I’m more concerned with the Architects view of these types of solutions. Ultimately these solutions are a precursor to Data Virtualization, which is different than CopyData. Data virtualization aim is to provide access to data regardless of the data transport or storage location while maintaining the same service levels. Data virtualization is designed to be used with production data in addition to CopyData.
CopyData is designed to be a compliment to production data. In CopyData solutions, any non-production instance of data will be provided by the CopyData solution. My primary concern with these solutions is the need to change the workflow of the end users of copy data.
One of the biggest challenges that CopyData presents is its inability to be invisible to the transports. If you are using say, NFS as the transport protocol then you simply have to have your end users point their NFS client to the CopyData’s NFS solution.

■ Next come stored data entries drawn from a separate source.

DFT results

Cd2SeTe (space group R3m)
functional: GGA-PBEsol
elastic stiffness c33: 73.89 GPa
elastic stiffness c44: 12.47 GPa
Poisson's ratio from the Hill-averaged bulk and shear moduli: 0.357
aggregate compressional wave velocity VP: 3.374 km/s
polycrystalline shear wave velocity: 1.591 km/s
Debye temperature from elastic wave velocities: 169.4 K

Sr3ZrSn2O9 (space group Cmmm), +1% biaxial strain in the (010) plane
functional: rigid-ion Morse (force field)
strain-induced change in total energy: 2.660 meV per atom
mean in-plane stress σ∥ (positive = tensile): 3.045 GPa

rhombohedral Ti2CN (space group R-3m), [0001] axis strained uniaxially by -0.8%
functional: GGA-PBEsol
mean strain normal to the load axis: 0.190 %

tetragonal FePtNi6 (space group P4/mmm)
functional: PET-OMat-S (machine-learned potential)
remark: without LO-TO splitting
maximum zone-center phonon frequency (no LO-TO splitting): 273 cm-1

rhombohedral Pt2Cu3 (space group R-3m), (11-20)-plane biaxial strain: +2%
functional: MEAM (force field)
strain-induced change in total energy: 8.311 meV per atom
mean in-plane stress σ∥ (positive = tensile): 4.871 GPa

rhombohedral CaV4O8 (space group R-3m)
functional: r²SCAN
magnetization M: 0.5 μ_B/atom

Mg2Zn3O5 (space group R3m), at 2 GPa
functional: mBJ
theoretical minimum direct energy gap: 3.116 eV
measured: Zn0.6Mg0.4O (alloy, wurtzite, P63mc): optical gap = 4.35 eV (film, 298 K, direct-gap plot, excitonic edge, barrier layer, optical transmittance)

trigonal InAl5N6 (space group P3m1), at 5 GPa
functional: SCAN
atomic volume: 11 A^3/atom

Pb2HfNbO6 (space group P4/mmm), -1.2% biaxial strain in the (110) plane
functional: PET-OMAD-S (machine-learned potential)
atomic volume: 13 A^3/atom

TiVO4 (space group I-4m2)
functional: GGA-PBE
magnetization M: 0.2 μ_B/atom

rock-salt LiCl (space group Fm-3m)
functional: GGA-PBEsol
Poisson's ratio from the Hill-averaged bulk and shear moduli: 0.224
aggregate compressional wave velocity VP: 5.556 km/s
polycrystalline shear wave velocity: 3.313 km/s
Debye temperature from elastic wave velocities: 431.5 K
measured: Poisson's ratio = 0.245 (298 K), longitudinal speed of sound = 5.17 km/s (rock salt, 300 K, Hill average of measured single-crystal constants, ultrasonic pulse), transverse speed of sound = 3.058 km/s (298 K), Debye temperature = 422 K (calorimetric, low-temperature limit)

tetragonal La2CoZrO6 (space group P4/mmm)
functional: GGA-PBEsol
near-Fermi-level density of states (DOS, window half-width ≈ 0.2 eV): 0.186 states/eV per atom
electron spin polarization in an energy window around EF: -21.48 %
largest on-site spin moment: 0.400 μ_B

orthorhombic Ba3Hf2SnO9 (space group Cmmm), at 10 GPa
functional: GGA-PBE
atomic volume: 14 A^3/atom

hexagonal CoCu (space group P63/mmc), (0001)-plane biaxial strain: +1.5%
functional: AM05
theoretical band gap: 0.0 eV

rhombohedral CrMoC2 (space group R-3m)
functional: r2SCAN+rVV10
magnetization M: 0.5 μ_B/atom

wurtzite BeS (space group P63mc)
functional: GGA-PBEsol
remark: without LO-TO splitting
maximum zone-center phonon frequency (no LO-TO splitting): 610 cm-1

Li8PbO6 (space group R-3), -1.6% uniaxial strain along [0001]
functional: GGA-PBEsol
atomic volume: 9 A^3/atom
measured: unstrained Li8PbO6 (R-3): volume = 9.24 Å³/atom (diffraction)

Ge2Si3C3Sn2 (space group R3m)
functional: SevenNet-0 (machine-learned potential)
elastic stiffness c44: 2.13 GPa

CuSnO2 (space group P4mm)
functional: rev-vdW-DF2
average electron speed at the Fermi level: 3.665 10⁵ m/s

orthorhombic ZrAs2 (space group Pnma), (100)-plane biaxial strain: +4.5%
functional: GGA-PBE
atomic volume: 21 A^3/atom
measured: unstrained ZrAs2 (Pnma): volume = 18.87 Å³/atom (diffraction)

monoclinic YScInN3 (space group C2/m), [010]–[001] shear strain: +0.75%
functional: GGA-PBEsol
strain-induced change in total energy: 0.282 meV per atom
tangential stress: 0.950 GPa

hexagonal CoPd (space group P-6m2), [11-20] axis strained uniaxially by +2.4%
functional: r²SCAN
near-Fermi-level density of states (DOS, window half-width ≈ 0.2 eV): 0.872 states/eV per atom
average electron speed at the Fermi level: 3.737 10⁵ m/s
electron spin polarization in an energy window around EF: -71.53 %
largest on-site spin moment: 2.141 μ_B
measured: unstrained CoPd (phase not stated): ordered moment = 2 μB (for Co, neutron diffraction)

orthorhombic HfNbGa4 (space group Pmmm)
functional: PET-OMat-S (machine-learned potential)
ΔHf: -0.2 eV/atom

rhombohedral MgZnSn2O6 (space group R3)
functional: HSE03
theoretical minimum direct energy gap: 3.424 eV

Calculated properties

Cd2GeSiAs2P2 (space group C2) by HSE (remark: doubtful: it includes the strain energy of another functional's geometry) -> mixing energy relative to Cd2GeSiP4 and Cd2GeSiAs4 in the I-4 structure 6.281 meV/atom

When data is refreshed from production, it’s virtually invisible to the end user.
However, if you are using block storage, (Fiber Channel, iSCSI or even DAS) CopyData is disruptive. You either need to change your transport to something such as SMB (CIFS for my fellow TFD delegates) or NFS to make data refreshes less disruptive. If SMB or NFS isn’t an option, then you have to follow a potentially disruptive mount and dismount process to refresh copy data. Or an agent would need to be installed on a server. Bottom line is that end users will have to adopt a new process.
The adoption of new processes is the easiest way to add risk to any technology improvement. If you have a established SDLC where Copy Data is refreshed by say a DB restore then it will be a hard sell to developers to change. If a developer has to mount and dismount a filesystem and still run consistency checks on the DB, there’s going to be a conversation. Ultimately you have to answer the tough question of what’s in it for them vs. the current process. If the answer is that Infrastructure gets to save money on storage, then I can predict how that conversation will end.
So CopyData, I like the concept but the execution is a long way off for a good portion of the market. For me, CopyData is a stopgap until Data Virtualization is mature.
(Note: Catalogic is a sponsor of Storage Field Day 7, which I attended. I’d go through the whole disclaimer thing but if you wanted journalist quality disclosure you shouldn’t be visiting some random guys enterprise IT blog.)